Tropical Weather

Flood waters move on the street, Wednesday, Sept. 16, 2020, in Pensacola, Fla. Hurricane Sally made landfall Wednesday near Gulf Shores, Alabama, as a Category 2 storm, pushing a surge of ocean water onto the coast and dumping torrential rain that forecasters said would cause dangerous flooding from the Florida Panhandle to Mississippi and well inland in the days ahead.(AP Photo/Gerald Herbert)

PENSACOLA, Fla. — Hurricane Sally lumbered ashore near the Florida-Alabama line Wednesday with 105 mph winds and rain measured in feet, not inches, swamping homes and trapping people in high water as it pushed inland for what could be a slow and disastrous drenching across the Deep South.

Moving at an agonizing 3 mph, or about as fast as a person can walk, the storm made landfall at 4:45 a.m. close to Gulf Shores, Alabama, about 30 miles from Pensacola.
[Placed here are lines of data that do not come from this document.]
Compound  Space group  Method  Mixing enthalpy with respect to P-1 Hg3As2Cl2 and P-1 Hg3P2Cl2 [meV atom⁻¹]
Hg3AsPCl2  P1  rev-vdW-DF2  4.795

ZnSnPSb [I212121] / PBE (remark: doubtful: it includes the strain energy of another functional's geometry) / formation energy -0.1 eV/atom
CdSnCu2Se4 [C2] / r2SCAN+D3(BJ) (remark: doubtful: it includes the strain energy of another functional's geometry) / formation energy -0.3 eV/atom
First-principles data

AlN (Fm-3m) by r2SCAN → energy relative to the wurtzite structure 165.6 meV/atom
zincblende copper(I) chloride, initial structure: zinc blende by r2SCAN (remark: doubtful: it includes the strain energy of another functional's geometry) → energy relative to the wurtzite structure -0.90 meV/atom
zinc-blende CdSe (F-43m) by SCAN → energy relative to the wurtzite structure -0.38 meV/atom
ZnO (P63/mmc) by LDA → energy relative to the wurtzite structure 286.1 meV/atom
InSb (P63/mmc) by LDA (remark: doubtful: it includes the strain energy of another functional's geometry) → energy relative to the wurtzite structure 110.5 meV/atom
indium nitride (P6̄m2), WC-type before relaxation by r2SCAN+D3(BJ) (remark: doubtful: it includes the strain energy of another functional's geometry) → energy relative to the wurtzite structure 555.9 meV/atom
rocksalt cadmium sulfide (Fm3̄m) by PBEsol (remark: doubtful: it includes the strain energy of another functional's geometry) → energy relative to the wurtzite structure 82.74 meV/atom
gallium nitride (P6₃/mmc) by PBEsol → energy relative to the wurtzite structure 481.6 meV/atom
rocksalt boron phosphide by PBE (remark: doubtful: it includes the strain energy of another functional's geometry) → energy relative to the wurtzite structure 1054 meV/atom
aluminum phosphide (P6̄m2) by PET-OMAD-S (machine-learned potential) → energy relative to the wurtzite structure 400.9 meV/atom
zinc-blende InAs (F-43m) by PBEsol (remark: doubtful: it includes the strain energy of another functional's geometry) → energy relative to the wurtzite structure -8.47 meV/atom
rocksalt gallium arsenide (Fm3̄m) by PBE (remark: doubtful: it includes the strain energy of another functional's geometry) → energy relative to the wurtzite structure 314.2 meV/atom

Calculated properties

[r2SCAN] Y₃Au₄Zn₂ in Imm2, orthorhombic: formation energy = -0.79 eV/atom
[r2SCAN+rVV10] MgPt₇ in Fm3̄m, cubic: formation energy = -0.34 eV/atom [experiment: formation enthalpy -211.2 kJ/mol (powder, 298 K, solution calorimetry in liquid tin)]
[r2SCAN] Nb₃N₂ in Immm, orthorhombic: formation energy = -1.08 eV/atom
[r2SCAN+rVV10] Bi₂Se₂S in Pnma, orthorhombic: formation energy = -0.44 eV/atom
[HSE06] CdBe₃Se₄ in R3m, rhombohedral: formation energy = -0.79 eV/atom
[HSE06] Zn₂GeS₄ in I4̄, tetragonal: formation energy = -0.70 eV/atom
[r2SCAN] RbAu₄In₆ in P6̄m2, hexagonal: formation energy = -0.33 eV/atom
[r2SCAN] ZnNiF6 in R-3: formation energy = -2.05 eV/atom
Computed values

When a (001) slab of orthorhombic nickel germanide [Pnma] (8.6 Å thin film) is calculated with r2SCAN meta-GGA, the mean distance to the nearest neighbour is 2.335 Å, the distance between the film's outermost nuclei is 7.630 Å and the shortest distance between two atoms is 2.317 Å.
We ran GGA-PBEsol on a neutral vacant La site (next to 3 As, 1 Se and 2 Te) in La₆As₃TeSe₂ [P-1] (36-atom supercell, elemental reference states) and found that its formation energy is 3.5 eV.
When a neutral In-on-P antisite (site 1 of 7) in In3Ga5P7As [Pmm2] (32-atom cell) is calculated with r2SCAN meta-GGA (remark: doubtful), the net spin moment of the cell is 0.222 μB and the largest spin moment on one atom is 0.030 μB.
We ran SevenNet-0+D3(BJ) (machine-learned potential) on a (001) slab of YBiO₄ [P2/c] (5.4 Å thin film) and found that its surface energy is 1.1 J/m².
When a (001) slab of Fe₂Ni [Cmcm] (8.5 Å thin film) is calculated with GGA-PBEsol, the net magnetic moment is 2.0 μB per atom.
We ran r2SCAN meta-GGA on PtInGa [F-43m] and found that its calculated band gap is 0.0 eV.
We ran r2SCAN-L on a neutral Cd interstitial in Cd4Se3Te [P3m1] (48-atom cell, from the pure elements) (remark: doubtful: it includes the strain energy of another functional's geometry) and found that its formation energy is 1.6 eV.
When Cu₂SnTe₃ [Imm2] is calculated with GGA-PBEsol, the calculated band gap is 0.0 eV.
We ran rVV10 on a two-dimensional crystal of AgNCO [P2₁/m] (1L nanosheet) and found that its cleavage energy is 0.6 J/m².
We ran WC on the (100) surface of WAlO4 [Cmmm] (6.3 Å film) and found that its work function is 6.9 eV.
We ran r2SCAN meta-GGA on ordered Ba₀.₅Sr₀.₅ [Fd-3m] and found that its volume is 60 Å³ per atom.
When ordered CsRbAgP₀.₅As₀.₅ [Pm] is calculated with r2SCAN meta-GGA, the formation energy is -0.4 eV per atom.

Simulation summary

formula & symmetry & theory & calculated E$_{g}$ (direct) [eV] \\
\hline
Cs3SbTe4 & P1 & DFT-HSE06 & 1.89 \\
rhombohedral Si$_{5}$O$_{9}$Br$_{2}$ & #160 & DFT-HSE06 & 6.52 \\
hexagonal NaTaO$_{2}$ & #194 & DFT-HSE06 & 2.46 \\
hexagonal ordered K$_{0.2}$Li$_{0.8}$NbO$_{2}$ & #187 & DFT-r2SCAN & 1.81 \\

It accelerated to a light jog as it battered the Pensacola and Mobile, Alabama, metropolitan areas encompassing nearly 1 million people.

It cast boats onto land or sank them at the dock, flattened palm trees, peeled away roofs, blew down signs and knocked out power to more than a half-million homes and businesses. A replica of Christopher Columbus’ ship the Nina was missing from the Pensacola waterfront, police said.
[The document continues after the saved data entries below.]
(001) Ba7Sb4O surface (space group C2/m), 9.7 Å slab
functional: SevenNet-l3i5 (machine-learned potential)
specific surface energy: 0.22 J m-2

(11-20) Zr3NbC2N2 surface (space group R-3m), 4.8 Å slab
functional: vdW-DF
remark: doubtful: it includes the strain energy of another functional's geometry
specific surface energy: 3.03 J m-2

(110) RuSn surface (space group Pm-3m), 9.0 Å slab
functional: r2SCAN
specific surface energy: 1.08 J m-2

RuCoGaGe (space group F-43m), (110) surface, 8.3 Å film
functional: PBEsol
specific surface energy: 1.38 J m-2

(110) Mg4Pt5Al surface (space group P4/mmm), 8.3 Å slab
functional: PBEsol
specific surface energy: 1.63 J m-2

(100) YMnFeGe2 surface (space group I-4m2), 5.8 Å slab
functional: PBEsol
specific surface energy: 1.99 J m-2

(100) orthorhombic beryllium silicon nitride surface (space group Pna2_1), 5.0 Å slab
functional: WC
remark: doubtful: it includes the strain energy of another functional's geometry
specific surface energy: 2.53 J m-2

(010) Mg2ZnTe3 surface (space group Cc), 20.1 Å slab
functional: TPSS
remark: doubtful: it includes the strain energy of another functional's geometry
specific surface energy: 0.27 J m-2

(10-10) RuCo3 surface (space group P-3m1), 8.9 Å slab
functional: r2SCAN
specific surface energy: 2.20 J m-2

(100) LaCu2GaSn surface (space group P4/nmm), 10.9 Å slab
functional: r2SCAN
remark: doubtful: the cells may differ in a second way, such as a distortion that only some of them made, so their differences needn't come from the stated change
specific surface energy: 1.25 J m-2

(001) Pt5B2 surface (space group C2/c), 11.4 Å slab
functional: r2SCAN
specific surface energy: 1.71 J m-2

Ti4Al (space group Imma), (100) surface, 6.6 Å film
functional: EAM (force field)
specific surface energy: 1.14 J m-2

(11-20) barium iridium trioxide surface (space group P6_3mc), 11.4 Å slab
functional: r2SCAN
specific surface energy: 0.71 J m-2

(110) TiV5Mn4 surface (space group P4/mmm), 8.1 Å slab
functional: PET-OMat-S (machine-learned potential)
specific surface energy: 2.63 J m-2

(001) Ti4C2O surface (space group C2/m), 4.6 Å slab
functional: BEEF-vdW
remark: doubtful: it includes the strain energy of another functional's geometry
specific surface energy: 2.13 J m-2

SrMgZn2 (space group R-3m), (11-20) surface, 4.6 Å film
functional: MACE-MPA-0 (machine-learned potential)
specific surface energy: 0.58 J m-2

(11-20) TiNb3CN3 surface (space group R3m), 7.7 Å slab
functional: MS0
remark: doubtful: it includes the strain energy of another functional's geometry
specific surface energy: 2.51 J m-2

(11-20) PdNiAuIn2 surface (space group P3m1), 4.4 Å slab
functional: MACE-MPA-0 (machine-learned potential)
specific surface energy: 0.74 J m-2

(101) LaRhAsF surface (space group P4/nmm), 10.9 Å slab
functional: HISS
remark: doubtful: it includes the strain energy of another functional's geometry
specific surface energy: 0.94 J m-2

(010) Cd4S3Te surface (space group Cm), 4.2 Å slab
functional: r2SCAN
specific surface energy: 0.29 J m-2

CuZnBi (space group F-43m), (110) surface, 8.7 Å film
functional: HISS
remark: doubtful: it includes the strain energy of another functional's geometry
specific surface energy: 0.33 J m-2

(001) BaPtGa surface (space group P2_13), 3.4 Å slab
functional: r2SCAN
specific surface energy: 0.82 J m-2

(100) double perovskite Sr2IrCuO6 surface, 5.3 Å slab
functional: PBEsol
remark: not the ground state
specific surface energy: 0.90 J m-2

(110) CaYRh2 surface (space group P4/mmm), 9.5 Å slab
functional: PBEsol
specific surface energy: 1.33 J m-2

Sally also tore loose a barge-mounted construction crane, when then smashed into the new Three Mile Bridge over Pensacola Bay, causing a section of the year-old span to collapse, authorities said. And it ripped away a large section of a newly renovated fishing pier at Alabama’s Gulf State Park.

Emergency crews plucked people from numerous flooded homes. In Escambia County, which includes Pensacola, more than 40 were rescued within a single hour, including a family of four found in a tree, Sheriff David Morgan said.

By early afternoon, Sally had weakened into a tropical storm, with winds down to 45 mph by 10 p.m. CDT, but the worst may be yet to come, with heavy rain expected into today as the storm pushes inland over Alabama and into Georgia. For much of the day, it was moving at just 5 mph, concentrating the amount of rain dropped on any one place.

Morgan estimated thousands more will need to flee rising waters in the coming days.